*AIM OF THE EXERCISE*:
From the line containing "When Sr4YSc7O16 [Pm]" to the last line of the records below, retype every line exactly and output nothing else.

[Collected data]
-----

DFT results

When AcLuSe₃ [#63] is calculated with DFT (PBEsol), the average electron effective mass is 0.46 m_e.

We ran DFT (PBEsol) on CaYPS [#160] and found that its E_form is -1.87 eV/atom.

When Mn2CdZnO4 [I-42m] is calculated with DFT (PBEsol) (remark: not the ground state), the min. optical phonon freq. at Γ (imag. as negative) is 84.10 cm-1.

We ran HSE06 hybrid DFT on HfZrO [P3m1] (+1.2% shear strain between [0001] and [1-100]) and found that its density of states within about 0.2 eV of the Fermi energy is 0.210 states/eV per atom and its average Fermi velocity is 7.172 10⁵ m/s.

When AuAlSSe [#24] (fixed AgAlSSe cell) is calculated with HSE06 hybrid DFT, the calculated VBM–CBM gap is 1.54 eV.

We ran r2SCAN meta-GGA on Cs₂AgSb [#63] (remark: doubtful) and found that its average electron effective mass is 0.47 m_e.

We ran SevenNet-l3i5 (machine-learned potential) on CaZnSi [#109] and found that its E_form is -0.44 eV/atom.

We ran r2SCAN meta-GGA on BeCd₃Se₂Te₂ [#25] (fixed BeMg₃Se₂Te₂ cell) and found that its average nearest-neighbor distance ⟨dNN⟩ is 2.559 Å and its average distance from the Cd site to its 4 nearest neighbors is 2.682 Å.

When In3BN4 [P-43m] is calculated with r2SCAN meta-GGA, the atomic volume is 12.5 Å³/atom.

When Zn₂Be₃Te₅ [#119] is calculated with r2SCAN+rVV10 (remark: doubtful: it includes the strain energy of another functional's geometry), the E_form is -0.47 eV/atom.

When NaLiSrBr₄ [#8] is calculated with DFT (PBEsol), the Debye characteristic temperature from elastic data is 128.2 K.

When NbTi₂C₂N [#156] (fixed HfTi₂C₂N cell) is calculated with HSE12+SOC, the calculated VBM–CBM gap is 0.00 eV.

We ran HSE06 hybrid DFT on Nb₄Rh₄SbP₃ [#215] and found that its E_form is -0.56 eV/atom.

When Sr₂SnPbSi [#6] (+2.4% biaxial strain in (010), no Poisson relaxation) is calculated with HSE06 hybrid DFT, the min. optical phonon freq. at Γ (imag. as negative) is 48.42 cm-1.

When Na2Li2SnO4 [C2/m] is calculated with DFT-LDA (remark: doubtful), the hole effective mass mh* harmonically averaged over directions is 1.567 m_e.

When SiSn [#186] (+2% biaxial strain in (0001), no Poisson relaxation) is calculated with GFN1-xTB (tight binding) (remark: without LO-TO splitting), the highest Γ-point phonon frequency is 344 cm-1.

We ran MACE-MPA-0 (machine-learned potential) on RhGeO₄ [#65] and found that its E_form is -1.27 eV/atom.

We ran DFT (PBEsol) on Ta₃NbRu₂ [#38] and found that its isotropic aggregate VP is 4.915 km s⁻¹, its speed of sound (shear waves, polycrystal) is 2.257 km s⁻¹ and its Debye characteristic temperature from elastic data is 299.3 K.

We ran LC-ωPBE on Ra₃Sr₃Te₂O₄ [#2] and found that its calculated VBM–CBM gap is 7.18 eV.

When Sr4YSc7O16 [Pm] (at 2 GPa) is calculated with r2SCAN meta-GGA, the calculated direct gap Eg,dir is 4.040 eV.

When Sr₃In₄O₉ [#146] is calculated with r2SCAN meta-GGA (remark: doubtful), the hole effective mass mh* harmonically averaged over directions is 1.914 m_e.

When TaNb₂HfN₄ [#25] is calculated with PET-OMAD-S (machine-learned potential), the G_Hill is 185.2 GPa, the Young's modulus (Voigt–Reuss–Hill average) is 457.5 GPa, the Poisson's ratio from the Hill-averaged bulk and shear moduli is 0.235, the isotropic aggregate VP is 6.832 km s⁻¹, the speed of sound (shear waves, polycrystal) is 4.020 km s⁻¹ and the Debye characteristic temperature from elastic data is 598.4 K.

When o-MAX TiMo₂AlC₂ is calculated with HSE06 hybrid DFT (remark: doubtful: it includes the strain energy of another functional's geometry), the E_form is -0.54 eV/atom.

When cubic BAs [F-43m] is calculated with rev-vdW-DF2, the atomic volume is 13.9 Å³/atom. Measurements on BAs (F-43m) find a volume of 13.63 Å³/atom (diffraction).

-----

*RESULT OF THE TASK*:
When Sr4YSc7O16 [Pm] (at 2 GPa) is calculated with r2SCAN meta-GGA, the calculated direct gap Eg,dir is 4.040 eV.

When Sr₃In₄O₉ [#146] is calculated with r2SCAN meta-GGA (remark: doubtful), the hole effective mass mh* harmonically averaged over directions is 1.914 m_e.

When TaNb₂HfN₄ [#25] is calculated with PET-OMAD-S (machine-learned potential), the G_Hill is 185.2 GPa, the Young's modulus (Voigt–Reuss–Hill average) is 457.5 GPa, the Poisson's ratio from the Hill-averaged bulk and shear moduli is 0.235, the isotropic aggregate VP is 6.832 km s⁻¹, the speed of sound (shear waves, polycrystal) is 4.020 km s⁻¹ and the Debye characteristic temperature from elastic data is 598.4 K.

When o-MAX TiMo₂AlC₂ is calculated with HSE06 hybrid DFT (remark: doubtful: it includes the strain energy of another functional's geometry), the E_form is -0.54 eV/atom.

When cubic BAs [F-43m] is calculated with rev-vdW-DF2, the atomic volume is 13.9 Å³/atom. Measurements on BAs (F-43m) find a volume of 13.63 Å³/atom (diffraction).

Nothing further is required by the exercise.